Deputy Attorney General Rod Rosenstein
37th Deputy Attorney General of the United States (2017-2019)
 
Rod Rosenstein was appointed by President Donald J. Trump as the 37th Deputy Attorney General of the United States and sworn in by Attorney General Jeff Sessions on April 26, 2017. He earned a B.S. summa cum laude from Wharton School of the University of Pennsylvania, and a J.D. cum laude from Harvard Law School, where he was an editor of the Harvard Law Review. Upon graduation, he served as a law clerk to Judge Douglas Ginsburg of the U.S. Court of Appeals for the District of Columbia Circuit.
 
After joining the U.S. Department of Justice in 1990, Rosenstein prosecuted public corruption cases and conducted preliminary Independent Counsel inquiries. At the start of the Clinton Administration, he served as counsel to Attorney General Janet Reno’s deputy.
 
Working for Whitewater Independent Counsel Ken Starr in the mid-1990s, Rosenstein prosecuted an Arkansas Governor and two other major players for defrauding a savings-and-loan institution in a trial during which President Bill Clinton testified as a witness. He also served for one year as the lead prosecutor investigating claims that Hillary Clinton and other White House officials improperly obtained FBI background files about prominent Republicans.
 
In the late 1990s, Rosenstein was a federal prosecutor in Maryland, trying a variety of cases in the U.S. District Court and arguing appeals in the U.S. Court of Appeals for the Fourth Circuit.
 
Rosenstein returned to the Justice Department at the start of the President George W. Bush’s administration to supervise all federal criminal tax prosecutions nationwide. He also wrote and argued tax appeals and served briefly as acting head of the Department’s Tax Division.
 
From 2005 to 2017, as the Senate-confirmed U.S. Attorney for Maryland, Rosenstein set the modern record for longest tenure as a presidentially-appointed chief federal prosecutor. Working first with Republican Governor Robert Ehrlich and then with Democratic Governor Martin O’Malley, he led a decade-long initiative by federal, state, and local authorities that drove crime in Maryland to record lows.
 
U.S. Attorneys are usually replaced by new Presidents, but Rosenstein served throughout President Barack Obama’s Administration. He managed several federal criminal investigations that garnered national headlines, including the dramatic arrest of a Maryland politician caught with $80,000 in cash bribes concealed in her underwear; the indictment of a violent prison gang whose leader impregnated four jail guards; and the prosecution of a rogue Baltimore City police squad that robbed drug dealers and fabricated evidence.
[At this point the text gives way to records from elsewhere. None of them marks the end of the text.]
{"formula": "aqueous half-reaction [WO2(OH)2(H2O)2] + H⁺ + e⁻ ⇌ [WO(OH)3(H2O)2]", "xc": "ωB97M-V/C-PCM//B3LYP-D4 with no outer waters", "remark": "the same calculation in ωB97M-V/SMD missed its lab check", "standard reduction potential vs. SHE [V]": -0.51}
{"formula": "aqueous half-reaction [Ru(OH)5(H2O)]⁻ + H⁺ + e⁻ ⇌ [Ru(OH)4(H2O)2]⁻", "xc": "r2SCAN-D4/SMD//B3LYP-D4 with 12 explicit outer waters", "remark": "the method's mean absolute error on like measurements is 0.30 V", "standard reduction potential vs. SHE [V]": 0.10}
{"formula": "2-electron reduction of [Pd(OH)₃(H₂O)₃]⁺ to [Pd(OH)₃(H₂O)]⁻ and 2 H₂O in aqueous solution", "xc": "PBE0-D3(BJ)/SMD//B3LYP-D4 with no outer waters and a literature proton hydration energy", "remark": "the same calculation in ωB97M-V/SMD missed its lab check; the method's mean absolute error on like measurements is 0.38 V", "standard reduction potential vs. SHE [V]": 1.11}
{"formula": "aqueous half-reaction [Fe(CN)6]³⁻ + e⁻ ⇌ [Fe(CN)6]⁴⁻", "case": "ligand, in any protonation state: cyanide", "xc": "PBE0-D3(BJ)/SMD//B3LYP-D4 with 12 explicit outer waters", "remark": "the method's mean absolute error on like measurements is 0.19 V", "standard reduction potential vs. SHE [V]": 0.44}
{"formula": "aqueous half-reaction [Pt(OH)4(H2O)2] + 2 H⁺ + 2 e⁻ ⇌ [Pt(OH)2(H2O)2] + 2 H2O", "xc": "PBE0-D3(BJ)/SMD//B3LYP-D4 with 12 explicit outer waters", "remark": "the method's mean absolute error on like measurements is 0.19 V", "standard reduction potential vs. SHE [V]": 0.92}
{"formula": "aqueous half-reaction [Fe(H2O)6]³⁺ + e⁻ ⇌ [Fe(H2O)6]²⁺", "xc": "LC-ωPBE-D3(BJ)/SMD//B3LYP-D4 with no outer waters and a literature proton hydration energy", "remark": "the same calculation in ωB97M-V/SMD missed its lab check; the method's mean absolute error on like measurements is 0.44 V", "standard reduction potential vs. SHE [V]": 1.95}
{"formula": "aqueous half-reaction [Ru(OH)4(H2O)2] + e⁻ ⇌ [Ru(OH)4(H2O)2]⁻", "xc": "r2SCAN-D4/SMD//B3LYP-D4 with 12 explicit outer waters", "remark": "the method's mean absolute error on like measurements is 0.30 V", "standard reduction potential vs. SHE [V]": -0.27}
{"formula": "aqueous half-reaction [Fe(C6H5O7)(H2O)3] + e⁻ ⇌ [Fe(C6H5O7)(H2O)3]⁻", "case": "ligand, in any protonation state: citrate", "xc": "ωB97M-V/SMD//B3LYP-D4 with 12 explicit outer waters", "remark": "the method's mean absolute error on like measurements is 0.19 V", "standard reduction potential vs. SHE [V]": 0.69}
{"formula": "aqueous half-reaction [Ce(C2H5NO2)(OH)(H2O)5]³⁺ + H2O + e⁻ ⇌ [Ce(C2H4NO2)(H2O)7]²⁺", "case": "ligand, in any protonation state: glycinate", "xc": "ωB97M-V/SMD//B3LYP-D4 with no outer waters and a literature proton hydration energy", "remark": "this method missed its lab check; the method's mean absolute error on like measurements is 0.49 V", "standard reduction potential vs. SHE [V]": 1.80}
{"formula": "half-reaction [SnCl₃(OH)₂(H₂O)]⁻(aq) + 2 H⁺(aq) + 2 e⁻ → [SnCl₃]⁻(aq) + 3 H₂O", "xc": "ωB97M-V/SMD//B3LYP-D4 with no outer waters", "remark": "this method missed its lab check; the method's mean absolute error on like measurements is 0.49 V", "standard reduction potential vs. SHE [V]": 0.47}
{"formula": "aqueous half-reaction [Cu(C2H7NO)2(H2O)2]²⁺ + e⁻ ⇌ [Cu(C2H7NO)2]⁺ + 2 H2O", "case": "ligand, in any protonation state: ethanolamine", "xc": "r2SCAN-D4/SMD//B3LYP-D4 with no outer waters and a literature proton hydration energy", "remark": "the same calculation in ωB97M-V/SMD missed its lab check; the method's mean absolute error on like measurements is 0.26 V", "standard reduction potential vs. SHE [V]": 0.15}
{"formula": "aqueous half-reaction [MoO2F3(H2O)]⁻ + e⁻ ⇌ [MoOF3(OH)2]²⁻", "xc": "ωB97M-V/C-PCM//B3LYP-D4 with no outer waters and a literature proton hydration energy", "remark": "the same calculation in ωB97M-V/SMD missed its lab check", "standard reduction potential vs. SHE [V]": -0.37}
{"formula": "aqueous half-reaction [CrO3Cl]⁻ + 2 H2O + 3 H⁺ + 3 e⁻ ⇌ [CrCl(OH)3(H2O)2]⁻", "xc": "PBE0-D3(BJ)/SMD//B3LYP-D4 with no outer waters", "remark": "the same calculation in ωB97M-V/SMD missed its lab check; the method's mean absolute error on like measurements is 0.38 V", "standard reduction potential vs. SHE [V]": 0.98}
{"formula": "aqueous half-reaction [Cu(C4H4NO2)(H2O)4]⁺ + e⁻ ⇌ [Cu(C4H4NO2)(H2O)] + 3 H2O", "case": "ligand, in any protonation state: succinimidate", "xc": "PBE0-D3(BJ)/SMD//B3LYP-D4 with no outer waters and a literature proton hydration energy", "remark": "the same calculation in ωB97M-V/SMD missed its lab check; the method's mean absolute error on like measurements is 0.38 V", "standard reduction potential vs. SHE [V]": 0.42}
{"formula": "the aqueous half-reaction [Cu(OH)3(H2O)]⁻ + H⁺ + e⁻ ⇌ [Cu(OH)2]⁻ + 2 H2O", "xc": "ωB97M-V/C-PCM//B3LYP-D4 with no outer waters", "remark": "the same calculation in ωB97M-V/SMD missed its lab check", "standard reduction potential vs. SHE [V]": 1.15}
{"formula": "aqueous half-reaction [VF(H2O)5]²⁺ + e⁻ ⇌ [VF(H2O)5]⁺", "xc": "ωB97M-V/SMD//B3LYP-D4 with 12 explicit outer waters", "remark": "the method's mean absolute error on like measurements is 0.19 V", "standard reduction potential vs. SHE [V]": -0.27}
{"formula": "the aqueous half-reaction [Cu(C2H2O2S)(H2O)3] + e⁻ ⇌ [Cu(C2H2O2S)(H2O)2]⁻ + H2O", "case": "ligand, in any protonation state: thioglycolate", "xc": "r2SCAN-D4/SMD//B3LYP-D4 with 12 explicit outer waters", "remark": "the method's mean absolute error on like measurements is 0.30 V", "standard reduction potential vs. SHE [V]": -0.17}
{"formula": "aqueous half-reaction [Cu(H2O)6]²⁺ + e⁻ ⇌ [Cu(H2O)4]⁺ + 2 H2O", "xc": "PBE0-D3(BJ)/SMD//B3LYP-D4 with 12 explicit outer waters", "remark": "the method's mean absolute error on like measurements is 0.19 V", "standard reduction potential vs. SHE [V]": 0.37}
{"formula": "aqueous half-reaction [Cu(HS)(H2O)4]⁺ + e⁻ ⇌ [Cu(HS)(H2O)] + 3 H2O", "case": "ligand, in any protonation state: sulfide", "xc": "ωB97M-V/SMD//B3LYP-D4 with no outer waters and a literature proton hydration energy", "remark": "this method missed its lab check; the method's mean absolute error on like measurements is 0.49 V", "standard reduction potential vs. SHE [V]": 0.94}
{"formula": "aqueous half-reaction [MoO(OH)3(H2O)] + H2O + H⁺ + e⁻ ⇌ [Mo(OH)4(H2O)2]", "xc": "LC-ωPBE-D3(BJ)/SMD//B3LYP-D4 with no outer waters", "remark": "the same calculation in ωB97M-V/SMD missed its lab check; the method's mean absolute error on like measurements is 0.44 V", "standard reduction potential vs. SHE [V]": -0.38}
{"formula": "the aqueous half-reaction [WO(OH)2(H2O)3]⁺ + e⁻ ⇌ [W(OH)4(H2O)2]", "xc": "r2SCAN-D4/SMD//B3LYP-D4 with 12 explicit outer waters", "remark": "the method's mean absolute error on like measurements is 0.30 V", "standard reduction potential vs. SHE [V]": -1.15}
{"formula": "aqueous half-reaction [RuO(OH)4] + H2O + 2 H⁺ + 2 e⁻ ⇌ [Ru(OH)4(H2O)2]", "xc": "LC-ωPBE-D3(BJ)/SMD//B3LYP-D4 with no outer waters", "remark": "the same calculation in ωB97M-V/SMD missed its lab check; the method's mean absolute error on like measurements is 0.44 V", "standard reduction potential vs. SHE [V]": 1.12}
{"formula": "aqueous half-reaction [Cu(C3H6NO2)(H2O)3]⁺ + e⁻ ⇌ [Cu(C3H6NO2)(H2O)] + 2 H2O", "case": "ligand, in any protonation state: L-alaninate", "xc": "PBE0-D3(BJ)/SMD//B3LYP-D4 with 12 explicit outer waters", "remark": "the method's mean absolute error on like measurements is 0.19 V", "standard reduction potential vs. SHE [V]": 0.12}
{"formula": "aqueous half-reaction [MoOF4(OH)]²⁻ + H⁺ + e⁻ ⇌ [MoF4(OH)2]²⁻", "xc": "PBE0-D3(BJ)/SMD//B3LYP-D4 with no outer waters", "remark": "the same calculation in ωB97M-V/SMD missed its lab check; the method's mean absolute error on like measurements is 0.38 V", "standard reduction potential vs. SHE [V]": -0.31}
{"formula": "aqueous half-reaction [Cu(CHO2)(H2O)5]⁺ + e⁻ ⇌ [Cu(CHO2)(H2O)2] + 3 H2O", "case": "ligand, in any protonation state: formate", "xc": "ωB97M-V/C-PCM//B3LYP-D4 with no outer waters and a literature proton hydration energy", "remark": "the same calculation in ωB97M-V/SMD missed its lab check", "standard reduction potential vs. SHE [V]": 0.62}
{"formula": "half-reaction [SnF₃(OH)₂(H₂O)]⁻(aq) + 2 H⁺(aq) + 2 e⁻ → [SnF₃]⁻(aq) + 3 H₂O", "xc": "r2SCAN-D4/SMD//B3LYP-D4 with 12 explicit outer waters", "remark": "the method's mean absolute error on like measurements is 0.30 V", "standard reduction potential vs. SHE [V]": 0.09}
{"formula": "the aqueous half-reaction [MoOF2(OH)3]²⁻ + H⁺ + e⁻ ⇌ [MoF2(OH)4]²⁻", "xc": "ωB97M-V/SMD//B3LYP-D4 with no outer waters", "remark": "this method missed its lab check; the method's mean absolute error on like measurements is 0.49 V", "standard reduction potential vs. SHE [V]": -0.27}
{"formula": "aqueous half-reaction [SnF4(OH)2]²⁻ + 2 H⁺ + 2 e⁻ ⇌ [SnF4]²⁻ + 2 H2O", "xc": "r2SCAN-D4/SMD//B3LYP-D4 with 12 explicit outer waters", "remark": "the method's mean absolute error on like measurements is 0.30 V", "standard reduction potential vs. SHE [V]": -0.01}
{"formula": "aqueous half-reaction [FeCl4]⁻ + e⁻ ⇌ [FeCl4]²⁻", "xc": "PBE0-D3(BJ)/SMD//B3LYP-D4 with 12 explicit outer waters", "remark": "the method's mean absolute error on like measurements is 0.19 V", "standard reduction potential vs. SHE [V]": 0.77}
{"formula": "aqueous half-reaction [Ru(C5H7O2)(H2O)4]²⁺ + e⁻ ⇌ [Ru(C5H7O2)(H2O)4]⁺", "case": "ligand, in any protonation state: acetylacetonate", "xc": "ωB97M-V/SMD//B3LYP-D4 with 12 explicit outer waters", "remark": "the method's mean absolute error on like measurements is 0.19 V", "standard reduction potential vs. SHE [V]": 0.06}
{"formula": "the aqueous half-reaction [CrO2Cl(OH)] + 2 H2O + 3 H⁺ + 3 e⁻ ⇌ [CrCl(OH)2(H2O)3]", "xc": "PBE0-D3(BJ)/SMD//B3LYP-D4 with no outer waters", "remark": "the same calculation in ωB97M-V/SMD missed its lab check; the method's mean absolute error on like measurements is 0.38 V", "standard reduction potential vs. SHE [V]": 1.34}
{"formula": "the aqueous half-reaction [SnF4(H2O)2] + 2 e⁻ ⇌ [SnF4]²⁻ + 2 H2O", "xc": "DLPNO-CCSD(T)/CBS//B3LYP-D4 plus ωB97M-V/SMD solvation with no outer waters and a literature proton hydration energy", "remark": "the same calculation in ωB97M-V/SMD missed its lab check; the method's mean absolute error on like measurements is 0.29 V", "standard reduction potential vs. SHE [V]": -0.32}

At the request of Attorney General Eric Holder, Rosenstein handled a national security leak investigation that resulted in a guilty plea by the former vice chairman of the Joint Chiefs of Staff.
 
After the United States Senate approved Rosenstein’s 2017 nomination as Deputy Attorney General by a vote of 94 to 6, he navigated a complex political environment to complete the Russian election interference investigation while working to fill key Department of Justice offices, increase the productivity of the Department’s 115,000 employees, revise outdated policies, confront new cyber threats, improve a dysfunctional immigration system, and reduce violent crime and opioid abuse.
 
Responding to an impeachment threat by a faction of vocal congressmen, Rosenstein resolutely pledged, “The Department of Justice is not going to be extorted. We are going to do what’s required by the rule of law.”